Which when the Salvage comming now in place,
Beheld, eftsoones he all enraged grew,
And running streight upon that villaine base,
Like a fell Lion at him fiercely flew,
And with his teeth and nailes, in present vew,
Him rudely rent, and all to peeces tore:"

Literally tears a guy apart. A fight is on.

Arthur and the Salvage Man super-murder everyone until Turpine hears what is going one and;

"Came forth in hast: where when as with the dead
He saw the ground al strow'd, and that same Knight
And salvage with their bloud fresh steeming red,
He woxe nigh mad with wrath and fell despight,
And with reprochfull words him thus bespake on hight.

Art thou he, traytor, that with treson vile,
Hast slaine my men in this unmanly maner,
And now triumphest in the piteous spoile
Of these poore folk, whose soules with black dishonor
And foule defame doe decke thy bloudy baner?"

Yes I am. And I'm going to do the same to you. Also, I have an unkilable Woodwose. More fighting happens.

"But when the Prince had once him plainely eyde,
He foot by foot him follwed alway,
Ne would him suffer once to shrinke asyde
But joyning close, huge lode at him did lay:
Who flying still did ward, and warding fly away.

Arthur chases the fellow through his own house, he runs to where his wife Blandina is sitting and in front of her Arthur hits the Lord;

"And with his sword him on the head did smyte,
That to the ground he fell in senselesse swone:
Yet whether thwart of flatly it did lyte,
The tempred steele did not into his braynepan byte.



Which, when the Ladie saw, with great affright
She starting up, began to shrieke aloud,
And with her garment covering him from sight,
Seem'd under her protection him to shroud;"

Turpine now literally hiding under his lovers dress;

"Her weed she then withdrawing, did him discover,
Who now come to himselfe, yet would not rize,
But still did lie as dead, and quake, and quiver,
That even the Prince his baseness did despize,

...

Vile cowheard dogge, now doe I much repent,
That ever I this life unto thee lent
Whereof thou caytive so unworthie art;
That both thy love, for lacke of hardiment,
And eke thy selfe, for want of manly hart,
And eke all knights hast shamed with this knightlesse part."

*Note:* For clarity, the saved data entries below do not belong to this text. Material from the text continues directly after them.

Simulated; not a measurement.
{"formula": "Pu2H2Br3Cl", "space_group": "P3m1", "property": "relaxed structure and formation energy", "method": {"name": "r²SCAN+rVV10", "program": "dft", "known_error": "On compounds of Pa to Cm in our tests, with or without rVV10, it missed over 50 measured formation enthalpies by 0.07 to 0.08 eV per atom and 147 volumes by 2.2% on average."}, "notes": ["A learned potential took the relaxation's first steps, and DFT finished it. No distortion of lower symmetry was looked for, except any that an order of spins or orbitals brings, so the crystal may be unstable against one.", "The values with spin–orbit coupling rest on a further run, with no atom moved and the spins started along c. All the others leave it out. With Pa to Cm we haven't tested the coupling's effect on the formation energy against measurement, and it can differ much between functionals and between programs.", "The hull is built from a list of measured and predicted phases of these elements, in the same method. Most of those were relaxed by a learned potential and then loosely by DFT, which in a few left the potential's cell as it was.", "In our tests the cohesive energies of Th to Cm missed by up to 1 eV per atom.", "The density takes Pu's mass number as 244.", "The formation energy leaves out zero-point energy, which matters with so much hydrogen.", "A label such as Pu1 counts that element's sites, in the structure's order.", "Our list of phases has no other structure of this formula, so none was compared.", "A partly filled 5f shell has several states in r²SCAN, and a calculation can end in one that is up to 0.1 eV per atom above the lowest, with another gap and another ranking of the magnetic orders.", "The moments on plutonium are the spins alone, without the orbital moment, which opposes the spin and is usually as large or larger. The real moments on plutonium, and their order, may be quite different, or they may vanish. With five 5f electrons plutonium's real moment is about 1 μB at most, and with six it is zero, so a larger spin here doesn't mean a larger real moment.", "Plutonium has no stable isotope, so this crystal is radioactive.", "Its gap is called direct or indirect in the zone of the magnetic cell, which is twice as large as the crystal's primitive cell and folds its bands. r²SCAN puts the filled 5f levels of plutonium too high and the empty ones too low, so the real gap may be much wider than r²SCAN's, as it was by 1.5 to 2 eV in our tests of three dioxides.", "r²SCAN+rVV10 can choose the wrong magnetic order, or give one to a crystal that really has none."], "caution": "Some of these results are doubtful; see the notes after them.", "values": {"formation_energy_eV_per_atom": -1.633, "energy_above_hull_meV_per_atom": 0, "cohesive_energy_eV_per_atom": 3.86, "band_gap_eV": 0.6, "gap_is_direct": false, "least_direct_gap_eV": 0.67, "density_g_per_cm3": 6.98, "volume_Å3_per_atom": 22.75, "magnetic_order": "antiferromagnetic", "kind_of_order_is_decided_in_this_method": false, "net_moment_μB_per_formula_unit": 0.0, "formation_energy_with_spin_orbit_eV_per_atom": -1.615, "band_gap_with_spin_orbit_eV": 0.54, "dimensions_of_bonding": 2, "is_polar": true, "nearest_neighbours_Å": {"Pu–H": 2.26, "Pu–Cl": 2.85, "H–Br": 2.97, "Pu–Br": 2.98}, "neighbours": {"Pu1": "3 H at 2.26 Å and 6 Br at 2.98 Å", "Pu2": "3 H at 2.26 Å, 3 Cl at 2.85 Å and 3 Br at 2.99 Å", "H1 and H2": "3 Pu at 2.26 Å", "Br1 and Br3": "3 H at 2.97 Å and 3 Pu at 2.98 to 2.99 Å", "Br2": "3 Pu at 2.98 Å", "Cl": "3 Pu at 2.85 Å"}, "shortest_distances_of_other_pairs_Å": {"Pu–Pu": 3.92}, "lowest_mixture_of_other_formulas": [{"formula": "PuHBr2", "space_group": "R3m", "share_of_atoms": 0.75, "formation_energy_eV_per_atom": -1.549, "structure_is_from": "Alexandria"}, {"formula": "PuHCl2", "space_group": "R3m", "share_of_atoms": 0.25, "formation_energy_eV_per_atom": -1.886, "structure_is_from": "Alexandria"}], "energy_above_that_mixture_meV_per_atom": 0}, "structure": {"cell": {"a": 3.919, "c": 13.688}, "sites": [["Pu", "1a", 0, 0, 0], ["Pu", "1a", 0, 0, 0.4877], ["H", "1b", "1/3", "2/3", 0.4898], ["H", "1c", "2/3", "1/3", 1.0016], ["Br", "1b", "1/3", "2/3", 0.1422], ["Br", "1b", "1/3", "2/3", 0.858], ["Br", "1c", "2/3", "1/3", 0.6308], ["Cl", "1c", "2/3", "1/3", 0.3608]], "relaxed_in": "r²SCAN+rVV10", "before_relaxation": {"source": "a calculated one from the Open Quantum Materials Database", "space_group": "P3m1", "cell": {"a": 3.885, "c": 14.186}, "sites": [["Pu", "1a", 0, 0, 0], ["Pu", "1a", 0, 0, 0.4943], ["H", "1b", "1/3", "2/3", 0.4972], ["H", "1c", "2/3", "1/3", 0.9997], ["Br", "1b", "1/3", "2/3", 0.1367], ["Br", "1b", "1/3", "2/3", 0.8634], ["Br", "1c", "2/3", "1/3", 0.6317], ["Cl", "1c", "2/3", "1/3", 0.3718]]}}, "notes_on_the_results": {"notes": ["Through its 3 H and 6 Br, Pu1 shares faces with 6 Pu. Through its 3 H, 3 Br and 3 Cl, Pu2 shares faces with 6 Pu.", "The strongest bonds, judged by their lengths, form layers, and the shortest contact between those is Br–Cl at 3.75 Å.", "The formation energy is relative to distorted δ-Pu (not its usual form, antiferromagnetic in r²SCAN+rVV10, unlike the real metal), H₂ molecules, solid Br₂ and Cl₂ molecules.", "The magnetic order is undecided, since the lowest states are too close to rank with confidence.", "The gap depends on the order: in r²SCAN+rVV10 and on the same k-points, another state, with a net moment of 10.0 μB per formula unit, has a gap that is 0.15 eV narrower.", "In its magnetic order, a distortion shifts atoms by up to 0.01 Å, which is averaged out in the structure that is given. Before that averaging, Pu1 has 3 H (1 at 2.24 and 2 at 2.27 Å).", "Spin–orbit coupling changes the gap by at most a third, and on average narrows the direct gaps by under a third of the least one, so the bands are taken not to be inverted by it."]}, "run_times": {"relaxation_and_ground_state": ["The learned potential PET-OMat, first guess at the structure, which DFT may not use (8 atoms): 12 s on 4 vCPUs (AMD EPYC).", "r²SCAN+rVV10 single point, 8 runs (8 atoms, spin-polarised): from 51 s (96 k-points, light settings) to 6.1 min (98 k-points, light settings) on 4 vCPUs (Intel Xeon), summing to 20 min.", "r²SCAN+rVV10 single point, 14 runs (spin-polarised): from 20 s (16 atoms, 128 k-points, light settings) to 6.0 min (32 atoms, 36 k-points, light settings) on 16 vCPUs, summing to 26 min.", "r²SCAN+rVV10 relaxation, 12 runs (spin-polarised): from 2.2 min (8 atoms, 676 k-points, 6 steps) to 61 min (32 atoms, 72 k-points, 10 steps) on 16 vCPUs, summing to 2.9 h.", "r²SCAN+rVV10 single point with band energies, 3 runs (16 atoms, spin-polarised): from 94 s (36 k-points, bands at 12 k-points) to 4.4 min (144 k-points, bands at 66 k-points) on 16 vCPUs, summing to 8.3 min.", "r²SCAN+rVV10+SOC single point with band energies, 2 runs (16 atoms, 36 k-points): 13 min (bands at 12 k-points) and 24 min (with a search for the band edges over many further k-points) on 16 vCPUs (Intel Xeon).", "Together these used 67 vCPU-hours."]}}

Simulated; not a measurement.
{"formula": "MgSc2VO6", "space_group": "P1", "property": "magnetic ordering temperature, exchange couplings and magnons", "method": {"name": "r²SCAN+U (U = 1 eV on V) fit to collinear orders' energies, with a classical Monte Carlo", "program": "The DFT code and UppASD 6.0.2", "known_error": "On oxides and fluorides with a U it was mostly too low, and came within a quarter of the measured ordering temperature for 7 of 9 in our first test but only 1 of 11 in a second, where it gave 0.1 to 2 times the measured one, and it was far too high for a ferromagnetic iodide."}, "notes": ["The couplings are from the energies of collinear orders, with the relaxed crystal held. 20 runs were made, in cells of up to 40 atoms. The k-meshes have 24 to 60 points.", "The Curie–Weiss temperature is much rougher than an ordering temperature, and can have the wrong sign where couplings compete.", "A coupling's neighbours are the number of such pairs that an atom of its first site has, on average.", "With the same couplings, quantum spins S would have mean-field and Curie–Weiss temperatures (S + 1)/S times as large as these classical ones.", "With a U the couplings and magnons may still be too strong. Classical spins order too low, which can hide that in the temperature.", "The remaining notes are on the crystal's structure and ground state.", "r²SCAN+U can choose the wrong magnetic order, or give one to a crystal that really has none.", "A U can give moments to a compound with one d electron that really has none, as it does the metal SrVO₃, and VO₂, whose ions really pair."], "values": {"curie_temperature_K": 4.9, "mean_field_temperature_K": 6.2, "curie_weiss_temperature_K": 6.2, "model_keeps_the_order": true, "magnon_bandwidth_meV": 4.4, "spin_wave_stiffness_meV_Å2": 15, "exchange_stiffness_pJ_per_m": 0.06, "mean_spins_with_what_they_induce_μB": {"V": 1.0}, "chief_couplings": [{"pair": "V–V", "distance_Å": 5.16, "neighbours": 2, "J_meV": 0.13}, {"pair": "V–V", "distance_Å": 5.2, "neighbours": 2, "J_meV": 0.17}, {"pair": "V–V", "distance_Å": 5.2, "neighbours": 2, "J_meV": 0.09}, {"pair": "V–V", "distance_Å": 5.49, "neighbours": 2, "J_meV": 0.16}, {"pair": "V–V", "distance_Å": 5.49, "neighbours": 2, "J_meV": 0.08}, {"pair": "V–V", "distance_Å": 5.54, "neighbours": 2, "J_meV": 0.16}, {"pair": "V–V", "distance_Å": 7.51, "neighbours": 2, "J_meV": 0.01}]}, "structure": {"cell": {"a": 5.155, "b": 5.207, "c": 5.49, "alpha": 90.91, "beta": 117.41, "gamma": 119.74}, "sites": [["Mg", "1a", 0, 0, 0], ["Sc", "1a", 0.5709, 0.2808, 0.8585], ["Sc", "1a", 0.5779, 0.7922, 0.3577], ["V", "1a", 0.9871, 0.4905, 0.48], ["O", "1a", 0.0852, 0.2147, 0.6775], ["O", "1a", 0.0848, 0.3888, 0.1969], ["O", "1a", 0.472, 0.8614, 0.6815], ["O", "1a", 0.4968, 0.106, 0.1851], ["O", "1a", 0.8098, 0.6931, 0.1898], ["O", "1a", 0.8282, 0.5911, 0.6726]], "relaxed_in": "r²SCAN+U (U = 1 eV on V)", "starting_structure": "a calculated one from the Alexandria database"}, "ground_state": {"method": "r²SCAN+U", "program": "dft", "energy_above_hull_meV_per_atom": 49, "magnetic_order": "ferromagnetic"}, "notes_on_the_results": {"notes": ["They are fitted to E = −Σ J e·e over pairs of unit vectors, so a positive J favours parallel spins. There are 7 couplings, out to 7.5 Å, which take in those of longer bonds. The fit misses the energies by 0.01 meV per spin, where those energies span 1.1 meV per spin.", "All of one atom's couplings add up to: V +1.61 meV.", "In the model this order is stable against every small turn, so no spiral, canting or other order lies lower.", "The magnons are from linear spin-wave theory without anisotropy. Their stiffness is the geometric mean of three principal values that run from 11 to 18 meV Å²."]}, "run_times": {"this_property": ["r²SCAN+U single point, 20 runs (spin-polarised): from 15 s (20 atoms, 48 k-points) to 37 s (40 atoms, 30 k-points) on 16 vCPUs (AMD EPYC), summing to 7.5 min.", "UppASD, classical Heisenberg Monte Carlo temperature scan with the model's ground state and spin waves (1 spin and 7 couplings per cell, supercells of some thousands of spins): 32 s on 16 vCPUs (AMD EPYC).", "Together these used 2.1 vCPU-hours."]}}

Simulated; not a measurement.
{"formula": "MoPt2Zn", "space_group": "P4/mmm", "property": "relaxed structure and formation energy", "method": {"name": "r²SCAN", "program": "our DFT code", "known_error": "On alloys and other crystals with few anions or none in our tests, it missed measured formation enthalpies by 0.05 eV per atom and volumes by 1.5% on average. Its competing phases and elements may have used any of our builds. Put on one zero, their energies agreed within 0.13 meV per atom in nine of ten, but about one magnetic run in fifty ended in another state."}, "notes": ["A learned potential took the relaxation's first steps, and DFT finished it. No distortion of lower symmetry was looked for, except any that an order of spins or orbitals brings, so the crystal may be unstable against one.", "The values with spin–orbit coupling rest on a further run, with no atom moved and the spins started along c. All the others leave it out. In our tests on six compounds, our DFT code and VASP differed by 0.01 eV per atom on average in the coupling's effect on the formation energy.", "The hull is built from a list of measured and predicted phases of these elements, in the same method. Most of those were relaxed by a learned potential and then loosely by DFT, which in a few left the potential's cell as it was.", "In our tests the cohesive energies of 22 transition metals missed by 0.4 eV per atom on average, and a compound carries its elements' errors in proportion.", "The states at the Fermi level are averaged over about 0.1 eV.", "The formation energy is relative to bcc Mo, fcc Pt and hcp Zn.", "Our list of phases has no other structure of this formula, so none was compared."], "caution": "Some of these results are doubtful; see the notes after them.", "values": {"formation_energy_eV_per_atom": -0.466, "energy_above_hull_meV_per_atom": 24, "cohesive_energy_eV_per_atom": 5.08, "band_gap_eV": 0.0, "states_at_fermi_level_per_eV_per_atom": 0.48, "unenhanced_sommerfeld_coefficient_mJ_per_K2_per_mol_of_atoms": 1.14, "density_g_per_cm3": 15.58, "volume_Å3_per_atom": 14.69, "magnetic_order": "antiferromagnetic", "kind_of_order_is_decided_in_this_method": false, "net_moment_μB_per_formula_unit": 0.0, "formation_energy_with_spin_orbit_eV_per_atom": -0.448, "band_gap_with_spin_orbit_eV": 0.0, "states_at_fermi_level_with_spin_orbit_per_eV_per_atom": 0.47, "dimensions_of_bonding": 3, "is_polar": false, "nearest_neighbours_Å": {"Pt–Zn": 2.71, "Mo–Pt": 2.77}, "neighbours": {"Mo": "8 Pt at 2.77 Å and 4 Mo at 2.77 Å [cuboctahedron]", "Pt": "4 Zn at 2.71 Å, 4 Mo at 2.77 Å and 4 Pt at 2.77 Å [cuboctahedron]", "Zn": "8 Pt at 2.71 Å and 4 Zn at 2.77 Å [cuboctahedron]"}, "shortest_distances_of_other_pairs_Å": {"Mo–Zn": 3.82}, "lowest_mixture_of_other_formulas": [{"formula": "MoPt", "space_group": "Pmma", "share_of_atoms": 0.5, "formation_energy_eV_per_atom": -0.348, "structure_is_from": "the Materials Project"}, {"formula": "PtZn", "space_group": "P4/mmm", "share_of_atoms": 0.5, "formation_energy_eV_per_atom": -0.632, "structure_is_from": "the Materials Project"}], "energy_above_that_mixture_meV_per_atom": 24}, "structure": {"cell": {"a": 2.773, "c": 7.641}, "sites": [["Mo", "1a", 0, 0, 0], ["Pt", "2h", 0.5, 0.5, 0.2556], ["Zn", "1b", 0, 0, 0.5]], "relaxed_in": "r²SCAN", "before_relaxation": {"source": "a calculated one from the Alexandria database", "space_group": "P4/mmm", "cell": {"a": 2.792, "c": 7.732}, "sites": [["Mo", "1a", 0, 0, 0], ["Pt", "2h", 0.5, 0.5, 0.2538], ["Zn", "1b", 0, 0, 0.5]]}}, "notes_on_the_results": {"notes": ["The magnetic order is undecided, since the lowest states are too close to rank with confidence. Only some starts reach its moments, and DFT often gives such a metal moments that the real one lacks, so this one's may not be real."]}, "run_times": {"relaxation_and_ground_state": ["The learned potential PET-MAD, first guess at the structure, which DFT may not use (4 atoms): 9 s on 4 vCPUs (Intel Xeon).", "Our DFT code, r²SCAN single point, 14 runs: from 5 s (4 atoms, 648 k-points, light settings) to 23 s (8 atoms, 400 k-points, spin-polarised, light settings) on 4 vCPUs (AMD EPYC), summing to 2.3 min.", "Our DFT code, r²SCAN single point (8 atoms, 1,728 k-points, spin-polarised): 13 s on 16 vCPUs (AMD EPYC).", "Our DFT code, r²SCAN relaxation, 4 runs (4 atoms, 845 k-points, spin-polarised): from 18 s (5 steps) to 22 s (6 steps) on 4 vCPUs (AMD EPYC), summing to 80 s.", "Our DFT code, r²SCAN relaxation, 4 runs: from 13 s (8 atoms, 384 k-points, spin-polarised, 5 steps) to 28 s (8 atoms, 1,728 k-points, spin-polarised, 4 steps) on 16 vCPUs (AMD EPYC), summing to 69 s.", "Our DFT code, r²SCAN single point with band energies (8 atoms, 1,728 k-points, bands at 175 k-points, spin-polarised): 24 s on 16 vCPUs (AMD EPYC).", "Our DFT code, r²SCAN single point with density of states (8 atoms, 144 k-points, 1,152-point k-mesh for the density of states, spin-polarised): 26 s on 4 vCPUs (AMD EPYC).", "Our DFT code, r²SCAN+SOC single point with density of states (8 atoms, 144 k-points, 1,152-point k-mesh for the density of states): 18 s on 16 vCPUs (AMD EPYC).", "Together these used 50 vCPU-minutes."]}}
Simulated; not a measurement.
{"formula": "CrNiPdPt", "space_group": "I-4m2", "property": "relaxed structure and formation energy", "method": {"name": "r²SCAN", "program": "dft", "known_error": "On magnetic metals in our tests, it missed measured formation enthalpies by 0.08 eV per atom and volumes by 2% on average. Its competing phases and elements may have used any of our builds. Put on one zero, their energies agreed within 0.13 meV per atom in nine of ten, but about one magnetic run in fifty ended in another state."}, "notes": ["A learned potential took the relaxation's first steps, and DFT finished it. No distortion of lower symmetry was looked for, except any that an order of spins or orbitals brings, so the crystal may be unstable against one.", "The values with spin–orbit coupling rest on a further run, with no atom moved and the spins started along c. All the others leave it out.", "The hull is built from a list of measured and predicted phases of these elements, in the same method. Most of those were relaxed by a learned potential and then loosely by DFT, which in a few left the potential's cell as it was.", "In our tests the cohesive energies of 22 transition metals missed by 0.4 eV per atom on average, and a compound carries its elements' errors in proportion.", "The states at the Fermi level are averaged over about 0.1 eV.", "Our list of phases has no other structure of this formula, so none was compared.", "r²SCAN puts the magnetic metals Cr, Fe and Co too low in energy beside many of their compounds, so one that has been made can seem unstable, most of all where that element is among its competing phases. In our tests, the formation energies of CoSb, Co₂P, Zr₂Co, HfCo₂, FeGe, FeSi and Cr₃Si lay about 0.1 to 0.2 eV per atom above measured ones, but those of Pt's alloys with Cr or Fe (CrPt₃, FePt, FePt₃ and Fe₃Pt) lay about as far below.", "r²SCAN can give a metal moments that are too large, or that the real one lacks, and can choose the wrong order."], "values": {"formation_energy_eV_per_atom": -0.187, "energy_above_hull_meV_per_atom": 60, "cohesive_energy_eV_per_atom": 4.67, "band_gap_eV": 0.0, "states_at_fermi_level_per_eV_per_atom": 0.9, "unenhanced_sommerfeld_coefficient_mJ_per_K2_per_mol_of_atoms": 2.12, "density_g_per_cm3": 12.54, "volume_Å3_per_atom": 13.65, "magnetic_order": "antiferromagnetic", "kind_of_order_is_decided_in_this_method": true, "net_moment_μB_per_formula_unit": 0.0, "formation_energy_with_spin_orbit_eV_per_atom": -0.182, "band_gap_with_spin_orbit_eV": 0.0, "states_at_fermi_level_with_spin_orbit_per_eV_per_atom": 0.9, "dimensions_of_bonding": 3, "is_polar": false, "nearest_neighbours_Å": {"Cr–Pd": 2.66, "Cr–Pt": 2.66, "Ni–Pd": 2.66}, "neighbours": {"Cr": "4 Pd at 2.66 Å, 4 Pt at 2.66 Å and 4 Ni at 2.72 Å [cuboctahedron]", "Ni": "4 Pd at 2.66 Å, 4 Pt at 2.66 Å and 4 Cr at 2.72 Å [cuboctahedron]", "Pd": "4 Cr at 2.66 Å, 4 Ni at 2.66 Å and 4 Pt at 2.72 Å [cuboctahedron]", "Pt": "4 Cr at 2.66 Å, 4 Ni at 2.66 Å and 4 Pd at 2.72 Å [cuboctahedron]"}, "shortest_distances_of_other_pairs_Å": {"Cr–Cr": 3.85, "Ni–Ni": 3.85, "Pd–Pd": 3.85, "Pt–Pt": 3.85}, "lowest_mixture_of_other_formulas": [{"formula": "CrPt", "space_group": "P4/mmm", "share_of_atoms": 0.5, "formation_energy_eV_per_atom": -0.477, "structure_is_from": "the Materials Project"}, {"formula": "NiPd3", "space_group": "P4/mmm", "share_of_atoms": 0.333, "formation_energy_eV_per_atom": -0.023, "structure_is_by_analogy": true}, {"formula": "Ni", "share_of_atoms": 0.167}], "energy_above_that_mixture_meV_per_atom": 60}, "structure": {"cell": {"a": 3.849, "c": 7.368}, "sites": [["Cr", "2a", 0, 0, 0], ["Ni", "2b", 0, 0, 0.5], ["Pd", "2c", 0, 0.5, 0.25], ["Pt", "2d", 0, 0.5, 0.75]], "relaxed_in": "r²SCAN", "before_relaxation": {"source": "a calculated one from the Alexandria database", "space_group": "I-4m2", "cell": {"a": 3.851, "c": 7.411}, "sites": [["Cr", "2a", 0, 0, 0], ["Ni", "2b", 0, 0, 0.5], ["Pd", "2c", 0, 0.5, 0.25], ["Pt", "2d", 0, 0.5, 0.75]]}}, "notes_on_the_results": {"notes": ["The formation energy is relative to antiferromagnetic bcc Cr, ferromagnetic fcc Ni, fcc Pd (ferromagnetic in r²SCAN, unlike the real metal; the moments lower that metal by about 10 meV per Pd atom) and fcc Pt."]}, "run_times": {"relaxation_and_ground_state": ["The learned potential PET-OMat, first guess at the structure, which DFT may not use (4 atoms): 9 s on 4 vCPUs (AMD EPYC).", "r²SCAN single point, 10 runs: from 6 s (4 atoms, 600 k-points, light settings) to 49 s (16 atoms, 147 k-points, spin-polarised, light settings) on 4 vCPUs (AMD EPYC), summing to 3.4 min.", "r²SCAN single point, 2 runs (spin-polarised): 23 s (8 atoms, 810 k-points) and 26 s (16 atoms, 256 k-points, light settings) on 16 vCPUs (AMD EPYC).", "r²SCAN relaxation (4 atoms, 800 k-points, spin-polarised, 7 steps): 2.7 min on 4 vCPUs (AMD EPYC).", "r²SCAN single point (4 atoms, 600 k-points, spin-polarised, light settings): 25 s on 4 vCPUs (AMD EPYC).", "r²SCAN relaxation, 4 runs (spin-polarised): from 21 s (8 atoms, 384 k-points, 5 steps) to 47 s (16 atoms, 192 k-points, 5 steps) on 16 vCPUs (AMD EPYC), summing to 1.9 min.", "r²SCAN single point with band energies (8 atoms, 810 k-points, bands at 329 k-points, spin-polarised): 46 s on 16 vCPUs (AMD EPYC).", "r²SCAN single point with density of states (8 atoms, 216 k-points, 1,728-point k-mesh for the density of states, spin-polarised): 25 s on 16 vCPUs (AMD EPYC).", "r²SCAN+SOC single point with density of states (8 atoms, 216 k-points, 1,728-point k-mesh for the density of states): 76 s on 16 vCPUs (AMD EPYC).", "Together these used 1.8 vCPU-hours."]}}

Arthur pauses in his shit talk and realises he has left his Woodwose fighting absolutely everyone else in the castle;

"He had beynd him left that salvage wight,
Amongst so many foes, whom sure he thought
By this quite slaine in so unequall fight:
Therefore descending backe in haste, he sought
If yet he were alive, or to destruction brought.

There he him found environed about
With slaughtred bodies, which his hand had slaine,
And laying yet a fresh with courage stout
Upon the rest, that did alive remaine;
Whom he likewise right sorely did contraine,
Like scattred sheepe, to seeke for safetie,"



So he returns to give the Turpine a load of crap about being an awful person and a bad knight, but Blandina tries to calm things down;


"For well she knew the wayes to win good will
Of every wight, that were not too infest,
And how to please the minds of good and ill,
Through tempering of her words & lookes by wonderous skill.

Yet were her words and lookes but false and fayned,
To some hid end to make more easie way,
Or to allure such fondlings, whom she trayned
Into her trap unto thier owne decay:
Thereto, when needed, she could weepe and pray,
And when her listed, she could fawne and flatter;
Now smyling smoothly, like to sommers day,
Now glooming sadly, so to cloke her matter;
Yet were her words but wynd, & all her teares but water."

So eventually Arthur and the Unkillable Woodwose leave, with Turpine embarrassed, ashamed, alive and PLANNING REVENGE.